Stinker’s Fishin’: Carp invade inland rivers

Shoal Bay champ Dave Flatt wrestles a solid carp.

THERE is only one thing worse than catching one carp and that is catching two!

You will have gained that I am not a fan of the cane toad of our inland river systems.

Promising Shoal Bay golfer David ‘Flatty’ Flatt headed inland, with a tin of savage Shoal Bay garden worms, intent on catching a few inland fish in between his golfing days.

Fishing in Lake Mulwala at Yarrawonga, it only took a matter of minutes for Flatty to hook a monster.

The line went as tight as a violin string and the battle was intense until a solid fish bounced up the bank. What was it?

A miserable carp.

I remember when I was based in the central western town of Gilgandra back in the early 70s.

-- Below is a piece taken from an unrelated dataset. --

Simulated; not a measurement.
{"formula": "Sn2SbSe", "space_group": "P4mm", "property": "relaxed structure and formation energy", "method": {"name": "r²SCAN+rVV10", "program": "dft"}, "notes": ["A learned potential took the relaxation's first steps, and DFT finished it. No distortion of lower symmetry was looked for, except any that an order of spins or orbitals brings, so the crystal may be unstable against one.", "The values with spin–orbit coupling rest on a further run, with no atom moved. All the others leave it out.", "The hull is built from a list of measured and predicted phases of these elements, in the same method. Most of those were relaxed by a learned potential and then loosely by DFT, which in a few left the potential's cell as it was.", "The states at the Fermi level are averaged over about 0.1 eV.", "A label such as Sn1 counts that element's sites, in the structure's order.", "The formation energy is relative to grey Sn, rhombohedral Sb and trigonal Se.", "Our list of phases has no other structure of this formula, so none was compared."], "values": {"formation_energy_eV_per_atom": -0.21, "energy_above_hull_meV_per_atom": 36, "cohesive_energy_eV_per_atom": 3.32, "band_gap_eV": 0.0, "states_at_fermi_level_per_eV_per_atom": 0.25, "unenhanced_sommerfeld_coefficient_mJ_per_K2_per_mol_of_atoms": 0.6, "density_g_per_cm3": 6.45, "volume_Å3_per_atom": 28.19, "magnetic_order": "none", "formation_energy_with_spin_orbit_eV_per_atom": -0.204, "band_gap_with_spin_orbit_eV": 0.0, "states_at_fermi_level_with_spin_orbit_per_eV_per_atom": 0.25, "dimensions_of_bonding": 3, "is_polar": true, "nearest_neighbours_Å": {"Sn–Se": 2.73, "Sn–Sb": 3.02}, "neighbours": {"Sn1": "4 Se at 2.99 Å and 2 Sb at 3.03 and 3.28 Å [SnSe₄, all to one side, with angles of 90 and 174°]", "Sn2": "1 Se at 2.73 Å and 4 Sb at 3.02 Å", "Sb": "6 Sn (4 at 3.02, 1 at 3.03 and 1 at 3.28 Å) [octahedron, angles 82 to 98°]", "Se": "5 Sn (1 at 2.73 and 4 at 2.99 Å) [SeSn₅ square pyramid]"}, "lowest_mixture_of_other_formulas": [{"formula": "SnSe", "space_group": "Pnma", "share_of_atoms": 0.5, "formation_energy_eV_per_atom": -0.478, "structure_is_from": "the Materials Project"}, {"formula": "SnSb", "space_group": "C2/m", "share_of_atoms": 0.5, "formation_energy_eV_per_atom": -0.014, "structure_is_by_analogy": true}], "energy_above_that_mixture_meV_per_atom": 36}, "structure": {"cell": {"a": 4.228, "c": 6.308}, "sites": [["Sn", "1a", 0, 0, 0], ["Sn", "1b", 0.5, 0.5, 0.4575], ["Sb", "1a", 0, 0, 0.5203], ["Se", "1b", 0.5, 0.5, 0.0244]], "relaxed_in": "r²SCAN+rVV10", "before_relaxation": {"source": "a calculated one from the Alexandria database", "space_group": "P4mm", "cell": {"a": 4.272, "c": 6.442}, "sites": [["Sn", "1a", 0, 0, 0], ["Sn", "1b", 0.5, 0.5, 0.451], ["Sb", "1a", 0, 0, 0.5229], ["Se", "1b", 0.5, 0.5, 0.0242]]}}, "notes_on_the_results": {"notes": ["Through its 4 Se, Sn1 shares edges with 4 Sn, and corners with 8 Sn (Sn–Se–Sn 93 to 174°). Through its 1 Se, Sn2 shares corners with 4 Sn (Sn–Se–Sn 93°). That count leaves out Sb.", "No moments survive from a start with parallel spins. The first, coarse run had moments, which died in the relaxation."], "on_the_method": {"known_error": "On compounds with a large volume per atom in our tests, it missed measured formation enthalpies by 0.06 eV per atom and volumes by 1.7% on average. Its competing phases and elements may have used any of our builds. Put on one zero, their energies agreed within 0.13 meV per atom in nine of ten, but about one magnetic run in fifty ended in another state."}}, "run_times": {"relaxation_and_ground_state": ["The learned potential PET-MAD, first guess at the structure, which DFT may not use (4 atoms): 15 s on 4 vCPUs (AMD EPYC).", "r²SCAN+rVV10 single point, 3 runs (4 atoms): from 6 s (294 k-points, light settings) to 10 s (294 k-points, spin-polarised, light settings) on 4 vCPUs (AMD EPYC), summing to 25 s.", "r²SCAN+rVV10 relaxation, 3 runs (4 atoms, 7 steps): from 11 s (360 k-points, spin-polarised) to 17 s (1,792 k-points) on 16 vCPUs (AMD EPYC), summing to 42 s.", "r²SCAN+rVV10 single point with band energies (4 atoms, 392 k-points, bands at 186 k-points): 13 s on 4 vCPUs (AMD EPYC).", "r²SCAN+rVV10 single point with density of states (4 atoms, 1,372 k-points): 19 s on 4 vCPUs (AMD EPYC).", "r²SCAN+rVV10+SOC single point with density of states (4 atoms, 1,372 k-points): 17 s on 16 vCPUs (AMD EPYC).", "Together these used 21 vCPU-minutes."]}}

On weekends a group of us would head for the river and set our fishing lines, light a fire and settle back to a few cold beers as the sun set through the trees. Come morning, we noticed a couple of our lines had indeed caught a fish and the springer sticks, on which we tied our lines, were bending under the weight.

A couple of fat yellowbelly or golden perch, a beautiful native fish, were bounced up the bank. Time to pack up and head home.

Fifty years later the inland rivers are full of introduced carp.

It is impossible to catch a yellowbelly where I once did.

Not only the river systems but the dams are overrun with these invaders that cause immense damage and muddy the waters.

Scientists are attempting to find a way to rid the water systems of carp without impacting on indigenous fish, particularly yellowbelly and murray cod.

As yet the answer has not been found.